I'd start by creating a hex dump of the data. Figure it's probably blocked in some power-of-two-sized chunks. Start looking for repeating patterns. Think about what kind of data they're probably sending. Either they're recording each heart beat individually, or they're recording whatever the sensor is sending at fixed intervals. If it's individual beats, then there's going to be a time delta (since the last beat), a duration, and a max or avg strength of some sort. If it's fixed intervals, then it'll probably be a simple vector of readings. There'll probably be a preamble of some sort, with a start timestamp and the sampling rate. You can try decoding the timestamp yourself, or you might try simply feeding it to ctime() and see if they're using standard absolute time format.
Keep in mind that lots of cheap A/D converters only produce 12-bit outputs, so your readings are unlikely to be larger than 16 bits (and the high-order 4 bits may be used for flags). I'd recommend resetting the device so that it's "blank", dumping and storing the contents, then take a set of readings, record the results (whatever the device normally reports), then dump the contents again and try to correlate the recorded results with whatever data appeared after the "blank" dump.
Unsure if this is what you're looking for but Garmin has created an API that runs with your browser. It seems OSX is supported, as well as Windows browsers... I would try it from Google Chromium to see if it can be used instead of this reverse engineering...

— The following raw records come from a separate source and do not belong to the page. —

1. C1 Hf1 N2 Zr2 (P-3m1, trigonal): PET-OMat-S (machine-learned potential) V/N 12.3 A^3/atom
2. tetragonal PbTiO3 (P4mm), at 7.5 GPa: PBE0 calculated lowest direct band-gap energy E_dir 3.591 eV
3. Mg3 Ni1 O9 P2 (C2/m, monoclinic): r2SCAN meta-GGA highest spin moment of any atom 1.740 Bohr magnetons
4. Cr2SnO6 (Aea2): r2SCAN meta-GGA net spin moment 0.44 μB per atom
Formula, Space group, System, Method, Remark, Result
Sc3BN, Cmcm, -, DFT-r2SCAN, the magnetic order is undecided, maximum local magnetic moment 0.17 μ_B; magnetisation μ0M 0.06 T; unsigned degree of spin polarisation at EF 15 %; energy change from FM to the most stable non-FM ordering 0.0 meV per magnetic atom
PtS2, R-3m, -, "HSE06+D3, of the electrons alone, at long wavelengths", -, optical birefringence 1.149; refractive index 3.289
ordered Mg0.2Cd0.8Cu, P4/m, -, DFT-r2SCAN, -, photon-energy span of the hyperbolic band 0.00 eV; CIELAB chroma C*ab 12; CIE L* 77; a* 11; b* -5; plasma energy (minimum over polarisation directions) 7.93 eV
Ge4Te3Se, P63mc, -, r²SCAN+rVV10, -, "BTE-calculated LTC along the a axis at 300 K using r2SCAN 4.62 W/(m K); component of the lattice thermal conductivity tensor along b at 300 K (DFT-r2SCAN, BTE) 4.62 W/(m K); κph ∥ c (300 K, BTE, r2SCAN) 0.82 W/(m K); mean free path above which phonons carry half of the heat at 300 K (Boltzmann transport, r²SCAN) 47.3 nm; r2SCAN-BTE orientationally averaged lattice thermal conductivity at 300 K in the isotopically pure limit 3.40 W/(m K); r2SCAN BTE 4ph share of heat-carrying phonon scattering at T = 300 K 5.9 %"
K3NiH4Br, P4/nmm, temperature: 300, DFT-r2SCAN, -, "κph ∥ c (300 K, BTE, r2SCAN) 0.97 W/(m K)"
B12Th, Fm-3m, (331) surface plane, DFT-r2SCAN, -, surface energy γ 2.80 J/m^2
Be2Te3Zn, Imm2, -, DFT-r2SCAN, -, crystal density 5.27 g/cm^3; energy relative to competing phases 11 meV/atom; cohesive energy Ec 3.14 eV atom⁻¹
Co16Lu5Zr3, P-4m2, -, DFT-r2SCAN, -, total magnetic moment per atom 0.70 Bohr magnetons per atom
Tl2Zn3Te4, C2/c, temperature: 300, DFT-HSE06, -, "maximum directional lattice thermal conductivity κ_lat at T = 300 K (BTE with HSE06 force constants) 0.52 W/(m K); isotopically pure mean κL at 300 K (HSE06, BTE) 0.47 W/(m K); τ_4ph⁻¹/τ_tot⁻¹ for heat-carrying phonons at T = 300 K (HSE06, Boltzmann equation) 19.9 %; Λ50 at 300 K (phonon BTE, HSE06) 23.0 nm; BTE-calculated a-axis lattice thermal conductivity κL at T = 300 K at the HSE06 level 0.44 W/(m K); lattice thermal conductivity κb at 300 K from HSE06 BTE calculations 0.43 W/(m K)"
B1 ScSe, -, nonmagnetic calculation, DFT-r2SCAN, -, crystal density 5.06 g/cm^3; total DOS at the Fermi energy 0.595 per eV per atom
B6O12Te, Pnnm, (001) surface plane, DFT-r2SCAN, may be polar, surface energy γ 0.97 J/m^2
ZnAl10O16, R3m, -, DFT-HSE06, -, maximum directional lattice thermal conductivity κ_lat at T = 300 K (BTE with HSE06 force constants) 21.64 W/(m K)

Calculated properties

Y2CBr2 (R-3m, rhombohedral)
functional: r²SCAN+D3(BJ)
m_e*: 0.55 m0

Zn2PbMnO6 (R3, rhombohedral)
functional: HLE16
m_e*: 1.33 m0

Ge2SeTe (R3m)
functional: vdW-DF3-opt2
m_e*: 0.29 m0

Cs8AgAuBr6 (Immm)
functional: r²SCAN
m_e*: 0.62 m0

Calculated properties

1. Pb6Se5 (No. 12), Bi_Pb (site 2 of 2), sublattice concentration 1/18: GGA-PBEsol DOS near EF (about ±0.4 eV) 0.270 states/eV per atom
2. IrB3 (No. 187): HSE calculated energy band gap 0.00 eV
3. CuMoO4-III (P-1), (010) surface, 14.5 Å film: BLYP (remark: not the ground state; doubtful: it includes the strain energy of another functional's geometry) surface energy per unit area 0.42 J m-2
4. Ta2Nb4As3P3 (C2), Sb substituting for P (next to 3 Nb and 3 Ta), 1 in 9: HSE (remark: doubtful: it includes the strain energy of another functional's geometry) substitutional energy 2.57 eV
5. SrLaNiO4 (No. 107): r²SCAN DOS near EF (about ±0.2 eV) 0.126 states/eV per atom, near-EF spin polarization 99.67 %, highest spin magnetic moment among all atomic sites 1.013 μ_B
6. Mn5Si3-type Zr5Si3 (No. 193), Nb_Zr (8-fold site), sublattice concentration 1/20: PET-OMat-S (machine-learned potential) substitutional energy 0.10 eV
7. Ba2SnTe3 (No. 15): r2SCAN+SOC (remark: doubtful) electron effective mass m* 0.31 m_0
8. Sr2CaGa2Ge2 (Immm), (010) surface, 6.9 Å film: optB88-vdW (remark: doubtful) DOS near EF (about ±0.2 eV) 0.607 states/eV per atom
1. GaCl3 on hydroxylated wz-ZnO(10-10) (3.0 terminal OH, 3.0 bridging OH, 3.0 H2O per nm²), intact molecule, surface coverage 0.75 nm^-2: rev-vdW-DF2//r2SCAN+rVV10 (remark: not checked against measurements; counts from the monomer, though the vapour can be largely dimers; a bond of the surface opens) adsorption energy, defined as E(adsorbate/surface) − E(surface) − E(free adsorbate) -1.77 eV
2. the gas-phase reaction SiH3I → SiH2 + HI: r2SCAN+rVV10//PBE0-D3(BJ) (remark: the same calculation in ωB97M-V missed its lab check on main-group barriers; the saddle lies below the separated products) activation enthalpy at 298 K (one step) 288.0 kJ/mol
3. diamond cubic Si (space group Fd-3m), Ta on Si's site, charge 0, spin 1/2, about D2d symmetry, nucleus: Si with 4 Si at 2.35 to 2.36 Å, 5.98 Å from the atom with the most spin, mean of 8 alike: PBEsol on HSE06 geometries spin-up minus spin-down electron count in the atom's Voronoi cell 0.005 electrons
4. antipolar orthorhombic (Pbca) ZrO2 doped with 3.12 cat.% Zn, charge-compensated by oxygen vacancies on 1.56% of the O sites, zero stress, one Zr31ZnO63 special quasirandom structure (SQS): r2SCAN+rVV10 volume/cation 33.64 Å³
5. gaseous WF4Cl2⁺, doublet, cation of: dichlorotetrafluorotungsten: ωB97X-D3(BJ) q_Hirshfeld(W) 0.99 e, least positive fluorine partial atomic charge (Hirshfeld) -0.10 e, highest q_Hirshfeld among the F atoms -0.07 e, Hirshfeld net atomic charge on each chlorine 0.18 e, W Hirshfeld spin population 0.00, Hirshfeld atomic spin population of each F 0.00
6. all-amorphous HfO2-on-Al2O3 stack, Hf atom (bonded to 5 O at 2.03 to 2.31 Å; 2.1 Å from the defect's centre; 2.8 Å into the amorphous HfO2 from the interface) at an O vacancy (charge -1; spin moment 1 μB; 1.7 Å into the amorphous HfO2 from the interface) in a stack: PBEsol ΔSCF on HSE06 geometries (remark: atoms' shifts narrowly missed their lab check; one small model of the interface; the mean of any spin-split line; includes a wider rearrangement of the stack; the frozen core made Hf's shifts 21% too large in test molecules) Hf 4f core-level shift relative to the same atom in the defect-free structure -1.30 eV
7. the reaction 3 Ir(CH2CHCH2)3(g) + 10 SiH2I2(g) → Ir3Si5(s) + 5 SiI4(g) + 9 CH3CHCH2(g) + 11/2 H2(g): CCSD(T) with measured sublimation enthalpies and rev-vdW-DF2's formation energy of the solid ΔH_r at 298 K -11.45 eV
8. Al (space group No. 225), isolated [111] nanowire with a diameter of 2.1 nm, made, 151-atom repeat unit: r2SCAN N_broken/N_bulk for bonds no longer than 3.38 Å in the ideal cut 13 %, ratio of undercoordinated to total atoms N_uc/N_tot for the ideal bulk truncation 44 %
9. clean Cu(111) surface, Hf(NO3)4 adsorbed, 0.88 nm² of surface per supercell: r2SCAN+rVV10 (remark: the adsorbed molecule has a nearly broken bond) adsorption energy for molecular (undissociated) adsorption, negative if favorable -1.46 eV
10. N at the W(001)/TiN(001) coincidence interface, interfacial solute density of one atom per 0.80 nm², 8:9 surface cells in coincidence at 45°, TiN side strained by -0.2% and -0.2%: r2SCAN (remark: not checked against measurements; an idealized interface, with no sites tried inside the TiN) E_seg^FS, interstitial solute from bulk W to the TiN fracture surface (negative = bound) -0.34 eV
11. wurtzite Al0.83Sc0.17N with Ga on 33.3% of the cation sites, stress-free, one quasi-random Al24Ga16Sc8N48 cell: r2SCAN+rVV10 Q_Bader(Al), mean 2.50 e, Q_Bader(Ga), mean 1.65 e, Q_Bader(Sc), mean 1.89 e, Q_Bader(N), mean -2.11 e
12. second transition state in the aqueous oxidation of the Ge-Ge bond of GeH2(OH)-GeH3 (a cluster model of germanium) by peracetic acid, 3 further explicit waters, etchant at 1 mol/L, multistep oxidation; at this point: Ge-O forms, Ge-Ge breaks, O-O breaks and 4 H transfers: B3LYP-D4/C-PCM Ge–Ge distance to the leaving group 2.579 Å, magnitude of the imaginary wavenumber 497 cm-1
13. low-density a-InGaZnO4 (ρ = 4.75 g/cm³), O atom (neighbours Zn at 2.01 Å (which has 4 O), Ga at 2.02 Å (3 O), In at 2.21 Å (5 O), In at 2.21 Å (4 O); 2.51 Å from the defect) at an O vacancy (charge 0; the missing O was bonded to 2 In and 1 Ga; nearest metals Ga at 1.4 Å, In at 1.7 Å, In at 2.3 Å, Ga at 3.3 Å and Zn at 3.8 Å): HSE06 ΔSCF on r2SCAN geometries (remark: not checked against measurements; a learned potential made the glass) O 1s core-level shift (CLS) from the mean O binding energy in the pristine film -0.04 eV
14. H-terminated Si0.5Ge0.5(100)-(2×1) (one H per dimer atom), surface Si atom (bonded to H and 2 Ge, and to Cl of the adsorbate; 0.8 Å above the adsorbate-free surface's top heavy atom) beside reacted ClF3 (split into Cl (on Si) and 3 × F (on Si)), coverage 0.82 × 10¹⁴ cm⁻²: r2SCAN on r2SCAN+rVV10 geometries (remark: one random arrangement of the alloy; other products may be lower) Q_Bader of Si (ground state) 1.51 e, Q_Bader of Si (final state, incl. core-hole charge) 0.69 e
15. gas-phase dissociative ionization e⁻ + InCpCl2 → InCpCl + Cl⁺ + 2 e⁻: ωB97M-V//ωB97X-D3(BJ) (remark: not checked against measurements) thermochemical threshold E_th(0 K) 16.68 eV
16. the gas-phase reaction MoF6 + cyclo[NHSiH2NHSiH2] → Mo(NHSiH2NHSiH2F)F5, second reactant: a molecular model of a silazane ring of two Si; surface modeled: silicon nitride: ωB97X-D3(BJ) (remark: a structure keeps a stray imaginary mode) reaction entropy ΔS_r (298 K, 1 bar) -133.7 J/(mol K), ΣZPE(products) − ΣZPE(reactants) 7.4 kJ/mol
17. clean Ru(0001) surface, reaction [C5H14NSi]* + Ru(EtCp)2 → EtCp* + [C5H14NSi]Ru(EtCp)* (Ru(EtCp)2 = bis(ethylcyclopentadienyl)ruthenium) at a full inhibitor layer of (dimethylamino)trimethylsilane (bound by SiMe3(NMe2) → SiC5H14N* + ½ H2; 1.9 per nm²), lateral cell area 1.57 nm², under 10 Pa of gas: transition-state theory on rev-vdW-DF2//r2SCAN+rVV10 (remark: not checked against measurements; from a constrained structure, not a true saddle; the final products' energy is unknown; with estimated vibrations) log10(net TOF / s⁻¹) at 150 °C, without competing reactions -54.1, log10(net TOF / s⁻¹) at 250 °C, without competing reactions -44.1, log10(net TOF / s⁻¹) at 350 °C, without competing reactions -37.3
18. CsCl-type RuAl: PBEsol + Boltzmann transport (remark: the same calculation in r2SCAN missed its lab check) electron mean free path λ at 295 K, from the ρλ product and the phonon-limited resistivity 8.57 nm, electronic mean free path at 295 K, weighted by contribution to the current 9.15 nm
19. gas-phase reaction SiH3(SiMe3) → SiH2 + SiHMe3: r2SCAN-D4//PBE0-D3(BJ) enthalpy of reaction at 298 K 244.8 kJ/mol
20. monoclinic P21/c HfO2 with 9.38% cation-site Mn doping and 4.69% of O sites vacant for charge compensation, zero stress, one Hf29Mn3O61 special quasirandom structure (SQS): HSE06 (remark: not checked against measurements) shortest axis of the pseudocubic unit cell 5.143 Å, length of the middle pseudocubic axis 5.144 Å, largest pseudocubic lattice parameter 5.301 Å
21. Pd15P2 (space group R-3), r2SCAN structure: r2SCAN+SOC mean Fermi velocity v_F 4.14 ×10⁵ m/s
22. hydroxylated α-cristobalite SiO2(101) with 4.9 single silanols per nm², reaction O-H* + SiMe3(NC4H8) → O-SiMe3* + pyrrolidine (first ligand exchange), slab model with a 1.63 nm² lateral cell: HSE06-D3(BJ)//r2SCAN+rVV10 (remark: not checked against measurements) adsorption energy before reaction (negative if bound) -1.11 eV, energy of the separated products relative to the separated reactants -0.92 eV, reaction energy at the most stable site found, from separated reactants to separated products -1.02 eV
23. alpha-AlF3 (space group No. 167), Y_Al defect: DD-RSH-CAM highest thermodynamically stable charge state 1 e, minimum stable charge state 0.00 e
24. corundum-type Ga2O3, Zr_Ga defect: r2SCAN with HSE06 band edges + a hydrogenic model with r2SCAN's band mass (remark: less sure for a partly filled d or f shell; the host's gap may be too narrow; this method missed its lab check) transition level ε(+/0) measured from the VBM 4.62 eV, transition level ε(+/0) measured down from the CBM 0.02 eV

http://developer.garmin.com/web-device/garmin-communicator-plugin/
API Features
Auto-detection of devices connected to a computer Access to device
product information like product name and software version Read
tracks, routes and waypoints from supported recreational, fitness and
navigation devices Write tracks, routes and waypoints to supported
recreational, fitness and navigation devices Read fitness data from
supported fitness devices Geo-code address and save to a device as a
waypoint or favorite Read and write Garmin XML files (GPX and TCX) as
well as binary files. Support for most Garmin devices (USB, USB
mass-storage, most serial devices) Support for Internet Explorer,
Firefox and Chrome on Microsoft Windows. Support for Safari, Firefox
and Chrome on Mac OS X.
Can you synthesize a heart beat using something like a computer speaker? (I have no idea how such devices actually work). Watch how the binary results change based on different inputs.
Ripping apart the device and checking out what's inside would probably help too.